» TASK TO COMPLETE: Quote the listing below in its entirety.

» SUPPLIED ENTRIES:
Computed values

Compound  Symmetry  Theory  Remark  Result  experiment
orthorhombic Li₂Ga₂TiGeO₈  P222₁, orthorhombic  r²SCAN  -  bulk modulus B0 145 GPa  -
monoclinic CuNbO₄  P2/c, monoclinic  HSE06  -  computed band-gap energy 2.0 eV  -
cubic Co₂FeSi  Fm3̄m, cubic  r²SCAN  -  volume per atom 11 Å³ per atom  -
tetragonal RaCu₂O₄  P4/mnc, tetragonal  r²SCAN+U  -  magnetization M 0.0 Bohr magnetons per atom  -
Zr5Al13Ge2  I-4  r²SCAN  -  E_form -0.5 eV atom⁻¹  -
CaIn2S4  Cccm  HSE06  -  computed minimum vertical gap between the valence and conduction bands 3.25 eV  CaIn2S4 (Fd-3m): optical gap 2.03 eV (powder, direct, hydrothermal microspheres, UV-Vis DRS Tauc plot)
vanadium dioxide(B)  C2/m, monoclinic  r²SCAN  -  elastic shear modulus 65 GPa; elastic modulus 173 GPa  -
Th3TiN4  Pmmm  r²SCAN  -  E_form -1.7 eV atom⁻¹  -
monoclinic Hf₁₀Ta₂Be₄HgSi₈Te₄  C2/m, monoclinic  r²SCAN+rVV10  -  elastic shear modulus 44 GPa; elastic modulus 102 GPa  -
Rb2NaRuBr6  C2/m  r²SCAN+rVV10  -  ρ_calc 4.17 g/cm³; formation energy ΔEcp relative to the most competing phases 22 meV/atom; cohesive energy Ec 3.16 eV atom⁻¹  -
chalcopyrite silver indium diselenide  -  r²SCAN+rVV10  -  volume per atom 28 Å³ per atom  volume 27.27 Å³/atom (diffraction)
monoclinic Ba₁₀La₂Cu₃O₆N₆  C2/m, monoclinic  r²SCAN  the magnetic order is undecided  maximum local magnetic moment 0.11 μ_B; saturation magnetisation μ_0M_s 0.02 T; Fermi-level spin polarization magnitude 84 %  -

» TASK SOLUTION:
Computed values

Compound  Symmetry  Theory  Remark  Result  experiment
orthorhombic Li₂Ga₂TiGeO₈  P222₁, orthorhombic  r²SCAN  -  bulk modulus B0 145 GPa  -
monoclinic CuNbO₄  P2/c, monoclinic  HSE06  -  computed band-gap energy 2.0 eV  -
cubic Co₂FeSi  Fm3̄m, cubic  r²SCAN  -  volume per atom 11 Å³ per atom  -
tetragonal RaCu₂O₄  P4/mnc, tetragonal  r²SCAN+U  -  magnetization M 0.0 Bohr magnetons per atom  -
Zr5Al13Ge2  I-4  r²SCAN  -  E_form -0.5 eV atom⁻¹  -
CaIn2S4  Cccm  HSE06  -  computed minimum vertical gap between the valence and conduction bands 3.25 eV  CaIn2S4 (Fd-3m): optical gap 2.03 eV (powder, direct, hydrothermal microspheres, UV-Vis DRS Tauc plot)
vanadium dioxide(B)  C2/m, monoclinic  r²SCAN  -  elastic shear modulus 65 GPa; elastic modulus 173 GPa  -
Th3TiN4  Pmmm  r²SCAN  -  E_form -1.7 eV atom⁻¹  -
monoclinic Hf₁₀Ta₂Be₄HgSi₈Te₄  C2/m, monoclinic  r²SCAN+rVV10  -  elastic shear modulus 44 GPa; elastic modulus 102 GPa  -
Rb2NaRuBr6  C2/m  r²SCAN+rVV10  -  ρ_calc 4.17 g/cm³; formation energy ΔEcp relative to the most competing phases 22 meV/atom; cohesive energy Ec 3.16 eV atom⁻¹  -
chalcopyrite silver indium diselenide  -  r²SCAN+rVV10  -  volume per atom 28 Å³ per atom  volume 27.27 Å³/atom (diffraction)
monoclinic Ba₁₀La₂Cu₃O₆N₆  C2/m, monoclinic  r²SCAN  the magnetic order is undecided  maximum local magnetic moment 0.11 μ_B; saturation magnetisation μ_0M_s 0.02 T; Fermi-level spin polarization magnitude 84 %  -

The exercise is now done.